KBLA Talk 1580 Releases Survey of Black L.A. County Voters that Highlights Climate Justice Concerns

Environmental issues are social justice and civil rights issues

LOS ANGELES: KBLA Talk 1580 today released groundbreaking results from a survey of 500 Black likely voters about environmental issues and the impacts of pollution and climate change on communities of color. The poll, conducted by public opinion research firm EVITARUS, provides unique insights into Black voter sentiment and preferences on key environmental and social justice issues. 

The results highlight that more than 7 in 10 (72%) of respondents believe that there is a direct connection between environmental justice, social justice, and civil rights. Equally as important, respondents overwhelmingly believe that pollution, climate change and other forms of environmental harm impact Black, Latino, and low-income communities more than White, Asian, wealthy, and coastal communities—notably, this finding holds true across ideological lines and is consistent among Black progressives, liberals, moderates, and conservatives. 

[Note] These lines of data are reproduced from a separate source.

Estimates from a network trained on simulations for known or invented materials (not calculations).

ML-r²SCAN run on WTa₄C₅ (space group P3̄m1) finished: estimated band-gap energy = 0.00 eV
ML-r²SCAN run on CuInF6 (space group R-3) finished: estimated band-gap energy = 2.10 eV
ML-r2SCAN+rVV10 run on NaCsSr4 (space group Cmcm), (061) surface finished: electron work function = 2.43 eV
ML-r²SCAN run on Pt₆IrNi₅ (space group I4/mmm) finished: bare plasma frequency ωpl = 5.33 eV
ML-r2SCAN+rVV10 with HSE06 band edges run on Pt₂Si₃(0001) (P6₃/mmc) on top of Sb₂Te₂Se(0001) (R3̄m) (remark: this method failed a lab check) finished: n-type Schottky barrier height = -0.30 eV
ML-r²SCAN run on RuAsS (space group Pca2₁) (remark: without LO-TO splitting) finished: top zone-centre optical mode = 399 cm-1
ML-r2SCAN+rVV10 run on amorphous Li84Al16 oxynitride with 21% N (remark: a learned potential made the glass) finished: E = 87 GPa
ML-r2SCAN+rVV10 run on Sn₂ScCuS₅ (space group Cmc2₁), at T = 300 K finished: monoisotopic lattice thermal conductivity = 1.51 W/mK
ML-r²SCAN run on Mg8Sc4As3PO24 (space group P2221) finished: electron effective mass = 0.71 mₑ
ML-r²SCAN run on UAsP (space group P4/nmm), (104) slab finished: surface formation energy = 1.09 J/m^2
ML-r²SCAN run on YTa7O19 (space group P-6c2), neutral O vacancy, O-rich finished: energy of formation = 4.85 eV
ML-r²SCAN run on Zr9Ti2Sn5O32 (space group P2) finished: electronic dielectric constant = 4.78
ML-r²SCAN run on GaRhSr₄ (space group C2) finished: bulk elastic modulus = 20.3 GPa
ML-r²SCAN run on a-P₀.₄₇Sr₀.₂₁Si₀.₁₉B₀.₁₃O₁.₉₆ (remark: a learned potential made the glass) finished: static dielectric constant = 5.89
ML-r2SCAN+rVV10 with HSE06 band edges run on I4/mmm ZrH2(101) on P-3m1 SnSe2(0001) (remark: this method failed a lab check) finished: n-type Schottky barrier height = 0.23 eV
ML-r2SCAN+rVV10 run on SiO₂(001) (I4̄2d) on Ca₃GeO(110) (Imma) (remark: this method failed a lab check) finished: work per unit area to separate the interface into two free surfaces = 2.66 J/m^2
ML-r²SCAN run on Rh₄CoV₄ (space group I4/mmm), (112) slab finished: electron work function = 4.22 eV
ML-r2SCAN+rVV10 run on a-S₃₈Se₃Te₅₉ (remark: a learned potential made the glass) finished: dens. = 4.67 g/cm³
ML-r²SCAN run on SnCa (space group Cmcm), neutral Sn vacancy defect, Sn-rich chemical potentials finished: energy of formation = 1.71 eV
ML-RPBE run on DyGaSb2 (space group C2221), (101) surface finished: E_ads of OH (RPBE) = -1.06 eV
ML-r²SCAN run on crystalline VTl on amorphous HfSiO4 with 2 O/nm² between them (remark: a learned potential made the glass) finished: work of separation with slabs frozen at the interface geometry = 0.97 J/m^2
ML-r2SCAN+rVV10 run on amorphous P15Ga6Ge6S73 (remark: a learned potential made the glass) finished: dens. = 2.34 g/cm³
ML-r2SCAN+rVV10 with HSE06 band edges run on F-43m AlAs(110) on Pnna GeAsSe(001) finished: barrier height for holes going from AlAs to GeAsSe = 0.46 eV
ML-r2SCAN+rVV10 run on a-Ga₀.₅₅Al₀.₃₇Zn₀.₀₈O₁.₄₆ (remark: a learned potential made the glass) finished: dens. = 4.49 g/cm³
ML-r2SCAN+rVV10 run on a-Cu₃₂H₁₇Zr₅₁ (mass density 2.418 g cm⁻³) (remark: a learned potential made the glass) finished: E = 99 GPa
ML-r2SCAN+rVV10 run on bilayer TiCl(OH) (remark: this method failed a lab check) finished: energy per unit area required to separate the layers = 0.301 J/m^2
ML-r2SCAN with HSE06 band edges run on Al₃AgAs₂Se₂ (space group Fmm2), Al vacancy defect, defect formation energy minimized over growth conditions (remark: further charges may be stable) finished: defect formation energy with EF halfway between the VBM and CBM = 2.53 eV
ML-r2SCAN+U run on Ni₃Co₄Mn₈O₂₄ (space group Cm) finished: shear elastic modulus = 82 GPa
ML-r2SCAN+rVV10 with HSE06 band edges run on P63/mmc Ru(0001) on Fd-3m La2Zr2O7(110) (remark: this method failed a lab check) finished: n-type Schottky barrier height = 2.21 eV
ML-r²SCAN run on CdSb₂Br₂ (space group R3̄m), (011̄8) slab finished: ionization potential = 5.27 eV
an ML model of a dielectric-dependent hybrid+SOC run on PbTi₀.₇₅Zr₀.₂₅O₃/PbTiO₃ heterojunction grown on KSbO₃(001) (remark: this method failed a lab check) finished: barrier height for electrons going from PbZr₀.₂₅Ti₀.₇₅O₃ to PbTiO₃ = 0.05 eV
ML-r²SCAN run on LaSc5As6 (space group C2/m) finished: E_f = -1.60 eV per atom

# Surrogate-model predictions for possibly hypothetical materials (not first-principles results)

ML-r2SCAN+rVV10 gives the trigonal Al₂SiTe(0001) surface (P3̄m1, #164) an ionisation energy of 4.64 eV.
ML-DFT-r2SCAN predicts that Sc5Si3 on 4H-SiC(0001) has an interfacial energy of 1.58 J/m².
ML-r2SCAN+rVV10 predicts that Ta₃B₂(110) (P4/mbm) covered by ZrMo₂(110) (Fd3̄m) (remark: this method failed a lab check) has a work of separation W_sep of 5.45 J/m².
ML-r2SCAN+rVV10 with HSE06 band edges gives SrO-terminated SrTiO₃(001) with a CuZn(110) overlayer a barrier height ΦBn of 1.07 eV.
ML-DFT-r2SCAN gives amorphous Fe₀.₆Mo₀.₂₁B₀.₁₉ (remark: a learned potential made the glass) a per-atom formation energy of 0.11 eV/atom.
ML-DFT-r2SCAN predicts that OsW on amorphous Al2O3 (remark: a learned potential made the glass) has a work per unit area to separate the interface without relaxation of 2.37 J/m².
ML-DFT-r2SCAN predicts that tetragonal potassium sodium technetium oxide (KNaTc₂O₆) (P4/mmm, #123) has a bulk resistivity at room temperature of 16.4 μΩ-cm.
ML-DFT-r2SCAN gives hexagonal Rb₃Bi₇O₉S₃ (P6₃, #173) a clamped-ion permittivity ε∞ computed with the r2SCAN functional of 4.58.
ML-r2SCAN+rVV10 gives cubic KBaTa₂Al₂₃O₁₃ (Fm3̄m, #225) an elastic shear modulus of 67 GPa.
ML-r2SCAN+rVV10 gives the MoSSe monolayer (Se side down)/NbS₂ interface an energy per unit area to separate the interface into unrelaxed slabs of 0.36 J/m².
ML-DFT-r2SCAN gives PuC7N8F8 (P21/m) an estimated band gap of 1.16 eV.
ML-DFT-r2SCAN predicts that monoclinic intermetallic Hf₂Pd₃Cu₂ (C2/m, #12) has a plasma energy of 3.73 eV.
ML-r2SCAN with hybrid band edges gives the 4H-SiC/amorphous Pr₀.₇Ti₀.₃O₁.₆₅ interface (remark: a learned potential made the glass; this method failed a lab check; 4f levels left out) a CBM of Pr₀.₇Ti₀.₃O₁.₆₅ relative to 4H-SiC of 0.12 eV.
ML-r2SCAN+rVV10 predicts that Ta0.61Nb0.25Zr0.08Ga0.06Ox glass (remark: a learned potential made the glass) has a per-atom formation energy of -2.98 eV/atom.
ML-DFT-r2SCAN predicts that monoclinic intermetallic HoPtBi₃ (C2/m, #12) has a bulk resistivity at room temperature of 71 μΩ-cm.
ML-DFT-PBEsol gives tetragonal Ba₂NiSbN (P4₂/mnm, #136) a formation energy from the elements of -0.72 eV/atom.
ML-DFT-r2SCAN predicts that amorphous Ca61Ti25Ge7Si7 (remark: a learned potential made the glass; the modulus is about 15% above a fully relaxed glass's) has an E-modulus of 27.6 GPa.
ML-r2SCAN+rVV10 with HSE06 band edges gives P63/mmc MoTe2(0001) on I41/a BaWO4(001) a VBM of MoTe₂ relative to BaWO₄ of 2.92 eV.
ML-r2SCAN with HSE06's shift predicts that amorphous Ga29Sb10S61 (remark: a learned potential made the glass; this method failed a lab check) has an estimated Tauc band gap of 2.17 eV.
ML-DFT-r2SCAN gives a (201) slab of orthorhombic barium titanium oxide (Ba₂Ti₃O₈) (Cmmm, #65) (from the bulk band edges) an ionisation energy of 5.56 eV.
ML-r2SCAN+rVV10 with HSE06 band edges predicts that the HfSe₂ monolayer/Ni(110) interface (remark: this method failed a lab check) has a barrier height ΦBn of 0.27 eV.
ML-r2SCAN+rVV10 predicts that a (210) slab of cubic KBr (potassium bromide) (F4̄3m, #216) has a surface energy σ of 0.22 J/m².
ML-DFT (LDA) predicts that the orthorhombic Sr₂LaCu₂ZnIn₃(001) surface (Cmcm, #63) has a work function Φ of 3.30 eV.
an ML model of a calculation of effective masses (r2SCAN on HSE06's structure, without spin-orbit coupling) gives hexagonal K₄SrSi₃O₉ (P6₄22, #181) a ⟨mh*⟩ of 7.8 mₑ.
ML-r2SCAN, quasi-harmonic to first order predicts that tetragonal ThO₂ (thorium dioxide) (I4₁/amd, #141) has an average linear CTE at 300 K (r2SCAN) of 5.6 ppm/°C.
ML-r2SCAN+rVV10 predicts that Gd₂Sn₂O₇(110) (Fd3̄m) covered by HfW₂(110) (Fd3̄m) (remark: this method failed a lab check) has a work of separation W_sep of 3.03 J/m².
ML-DFT-r2SCAN predicts that the (10-10) surface of Au2TiGa (P63/mmc) has a work function Φ of 4.68 eV.
ML-DFT-r2SCAN predicts that tetragonal AgCrTeF₂ (P4/mmm, #123) has a compression modulus of 82 GPa.
an ML model of the study of adsorption in HSE06 (starting from r2SCAN+rVV10's structures) gives a (511) slab of orthorhombic bismuth cobalt telluride (BiCo₂Te₂) (Cmmm, #65) a H adsorption energy (HSE06) of 0.05 eV.
ML-DFT-r2SCAN predicts that crystalline Mg3Pt on amorphous Al2O3 with 4.5 O/nm² between them (remark: a learned potential made the glass; this method failed a lab check) has a gate electrode EWF of 3.59 eV.
ML-DFT-r2SCAN gives Pd on top of GaP(001) an interfacial energy of -1.42 J/m².
ML-r2SCAN+rVV10 gives monoclinic UAsTe₃ (P2₁/m, #11) an elastic shear modulus of 15.1 GPa.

“Climate change heavily impacts communities of color, and Black voters see a strong connection between environmental justice, social justice, and civil rights,” said Tavis Smiley, KBLA chief visionary officer, host of the nationally syndicated Tavis Smiley show, and most recent recipient of the coveted “Freedom of Speech” Award from Talkers 2023. “Policymakers and politicians who believe that climate equity issues are not strong motivators in our community make a critical miscalculation. For Black voters, environmental justice is racial justice.” 

“The data is clear. Respondents strongly believe that fellow citizens who live and work in Black and Brown neighborhoods and low-income communities are more impacted by pollution, climate change and other forms of environmental harm,” added Smiley. “KBLA Talk 1580’s Climate Justice Campaign is focused all year long on raising awareness of these important issues by engaging the community, empowering them to make their voices heard and activating them on the most pressing issues of our time.”

“The survey results underscore that climate justice is not an abstract concern for Black voters, but rather, a highly localized one—more than two-thirds of Black voters identify climate change and the disproportionate impact of climate change on communities of color as a highly serious issue in Los Angeles County,” concluded Shakari Byerly, Managing Partner and Principal Researcher at EVITARUS.